I thought my part would be easy: I’d find a few poems by Merrill about the harbor, sailing races and fishing fleet, maybe a poem mentioning New England’s enduring and sometimes tragic reliance on the sea. I paged through Merrill’s Collected Poems, but found scant mention of the water, boats, even swimming. I did find a wonderful description of the dining room of his home in Stonington, with its cupola painted a brazen tangerine, and the white marble dining room table where he and David Jackson sat hunched over their Ouija board, speaking with spirits.
So I found a stack of Mystic Seaport’s monthly newsletter, The Log of Mystic Seaport, circa the 1980’s and early 1990’s, and thumbed through them. In the third issue I looked through, there was a long scholarly article about the logs kept by the wives of sea captains, who often went with their husbands on whaling vessels in the mid-1800’s. Since these ventures typically lasted years, the captain’s wife would go along to keep her husband company and cook for him. Often, these were quickly pressed into service, keeping the ship’s logs, recording the weather conditions, the ship’s coordinates, and any news of illness among the crew.
But these logs were not the only writing the captains’ wives did during their months at sea. They often kept diaries—multiple diaries with different purposes and for different audiences. “Four general categories of diary have been identified among nineteenth-century women’s journals. These types are 1. travel diary, 2. public journal, 3. journal of conscience and 4. daily record. The first two were written to be read by others, and the content and tone were influenced by the expectations of the eventual recipients…” The journal of conscience is described as a “spiritual diary” in which proper Victorian ladies kept a check on their emotions. The daily record was the most private, never meant to be read by others.

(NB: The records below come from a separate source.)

Orthorhombic PbInGaO4 from first principles

PbInGaO4 was derived from CaIn2O4 (Fd-3m) by replacing Ca by Pb, then replacing 50% of the In by Ga in an ordered pattern.

HSE06: hybrid DFT (VASP), gave the structure
r2SCAN: meta-GGA DFT (VASP), relaxed for itself
MACE-MPA-0+D3(BJ): machine-learned potential, relaxed for itself

Computing times, on virtual CPUs of a shared AMD EPYC server
Method | k-points | One run
HSE06 (VASP) | 3×3×3 | 25 min on 16 CPUs
r2SCAN (VASP) | 5×5×5 | 4.1 min on 6 CPUs
SCAN (VASP) | 5×5×5 | 11 min on 2 CPUs
MVS (VASP) | 5×5×5 | 6.8 min on 2 CPUs
DD-r2SCANH (VASP) | 3×3×3 | 9.1 min on 16 CPUs
MACE-MPA-0+D3(BJ) | n/a | under 1 s on 1 CPU
One run is the wall time to compute the 14-atom cell from scratch, at fixed geometry with those k-points, plus any analysis of its bands, orbitals and charges, which differs between methods. One run of DD-r2SCANH (VASP) leaves out the run for its permittivity. Semilocal runs correct the energies, forces and stresses of HSE06 (VASP) for a coarse k-mesh, and a single run's time leaves them out.

Spin-orbit coupling is left out of the properties listed below, though the crystal holds Pb. The HSE06 k-mesh is coarse, which can put its gap about 0.05 eV off.

Property | HSE06 | r2SCAN | MACE-MPA-0+D3(BJ)
Band gap (eV) | 2.58 | 1.95 | n/a
Formation energy (eV/atom) | −1.519 | −1.697 | −1.680
Volume per atom (Å³) | 13.71 | 13.77 | 13.95
Bulk modulus (GPa) | n/a | n/a | 110
Harmonic-mean electron mass (m_e) | n/a | 0.745 | n/a
Harmonic-mean hole mass (m_e) | n/a | 0.88 | n/a

In HSE06 the gap is indirect; the valence edge is mainly O p and Pb s.

At 0 K, MACE-MPA-0+D3(BJ) finds no imaginary vibration at the zone centre.

The crystal is orthorhombic (Imma). Its primitive cell in POSCAR format:
PbInGaO4
1.0
0 4.3297 4.3297
4.4905 -0.3031 4.6329
4.4905 4.6329 -0.3031
O Pb Ga In
8 2 2 2
Direct
0.8767 0.8957 0.8957
0.3733 0.3543 0.3543
0.9182 0.3543 0.3543
0.3318 0.8957 0.8957
0.8881 0.9256 0.2983
0.3619 0.3244 0.9517
0.3619 0.9517 0.3244
0.8881 0.2983 0.9256
0.77 0.73 0.73
0.48 0.52 0.52
0.125 0.125 0.125
0.625 0.125 0.125
0.125 0.125 0.625
0.125 0.625 0.125

In has 6 O at 2.17 to 2.24 Å; Ga has 6 O at 2.01 to 2.06 Å; Pb has 4 O at 2.24 to 2.43 Å.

Magnetic moments of KCdVF7 (Cmcm)

The starting structure is that of RbCdZrF7 (Cmcm), with Zr replaced by V, and Rb replaced by K.

Method
VASP relaxed the atoms and the lattice in PBE+U, with PBE PAW potentials (F, K_sv, V_pv, Cd), a 520 eV cutoff, Gaussian smearing of 0.05 eV, U = 3.25 eV on V d and 4×4×3 k-points along the computed cell's own vectors. r2SCAN was run once at that geometry, with no U, from the same starting spins. The spins are collinear and spin–orbit coupling is left out, so no moment has an orbital part. An atom's moment is the part within a sphere round it, so the atoms' moments needn't add up to the cell's. In a test, such moments on V to Ni lay typically 0.2 to 0.4 μB from measured ordered moments. In a test, a search of spin orders like the one below ended with antiparallel spins for three in four known antiferromagnets, and with parallel ones for seven in eight ferromagnets.

Computing times, on virtual CPUs of a shared server
Method | k-points | Work | Runs | Total CPU time
PBE+U (VASP) | 4×4×3 | 1 cell of 20 atoms, relaxed | 4 | 77 min
r2SCAN (VASP) | 4×4×3 | 1 cell of 20 atoms, fixed geometry | 1 | 62 min
A total includes any relaxation, mostly from another method's geometry, and further runs for band edges, spin states, other properties or references, whose cells and meshes can differ.

A machine-learned potential finds that the relaxed structure, once disturbed, distorts and gains about 6 meV per atom or more. The PBE+U formation energy is against the pure elements, each relaxed by the same method but with no U on V. It includes the fitted corrections of Wang et al. (2021) that the Materials Project uses: −0.462 eV for each F and −1.700 eV for each V. In a test on known compounds, such values lay typically 0.05 eV per atom from measured enthalpies, and over 0.18 in one case of ten. It doesn't show whether the crystal is stable against other compounds.

Results
Property | Method and value
Net spin moment of the 20-atom cell | PBE+U gives 2.00 μB, r2SCAN gives 2.01 μB
Formation energy | PBE+U gives −2.898 eV/atom
Volume | PBE+U gives 15.18 Å³ per atom

In PBE+U the state given has parallel spins, and a gap at the computed k-points. Its spins started with sizes of 3 μB on V. The crystal was first relaxed from a start with parallel spins, and one other pattern of signs was then tried at that geometry. The first state is the one given. The other had antiparallel spins that cancel, and lay within 1 meV per atom of V of it, above or below. So small a difference leaves the true order open. The relaxation kept the symmetry of the atoms and their starting spins. Any distortions of under 0.02 Å were then averaged out.

Structure
The crystal is orthorhombic (Cmcm). Its 20-atom cell in fractional coordinates:
a, b, c = 6.354, 6.354, 8.356 Å; α, β, γ = 90°, 90°, 115.86°
F 0.7992 0.2008 0.0234
F 0.1504 0.427 0.25
F 0.573 0.8496 0.25
F 0.5144 0.8244 0.75
F 0.1756 0.4856 0.75
F 0.7992 0.2008 0.4766
F 0.427 0.1504 0.75
F 0.8244 0.5144 0.25
F 0.4856 0.1756 0.25
F 0.9812 0.0188 0.25
F 0.2008 0.7992 0.5234
F 0.2008 0.7992 0.9766
F 0.0188 0.9812 0.75
F 0.8496 0.573 0.75
K 0.5 0.5 0.5
K 0.5 0.5 0
V 0.8066 0.1934 0.25
V 0.1934 0.8066 0.75
Cd 0.8049 0.1951 0.75
Cd 0.1951 0.8049 0.25

Spin moments in μB, in the same order of atoms:
PBE+U: 0.01 0.00 0.00 −0.02 −0.02 0.01 0.00 −0.02 −0.02 −0.02 0.01 0.01 −0.02 0.00 0.00 0.00 1.01 1.01 0.00 0.00
r2SCAN: 0.01 0.00 0.00 −0.02 −0.02 0.01 0.00 −0.02 −0.02 −0.03 0.01 0.01 −0.03 0.00 0.00 0.00 1.00 1.00 0.00 0.00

I read the article struck by the complex levels of privacy in these women’s writings. The term “weblog” was joined in 1998, its etymology tracing back to the 1670’s and ships’ logs. And yet the contemporary blog, as we’ve come to call them, reflects our compression of the various levels of private versus public writing. I make no judgment about this, just note the shift.
I started to think about James Merrill’s Changing Light at Sandover, published in its entirety in 1982, nearly thirty years ago. It predates the Internet, but seems to me to be part of that shift toward making what had once been private a bit more public.
This is very cool. How many of these "ladies' logs" have survived? And how neat it would be to be able to read some of them!
Posted by: Laura Orem | April 27, 2011 at 09:08 AM
Apparently Mystic Seaport has a number of them. They'd be a wonderful source of material for a historical poetry project.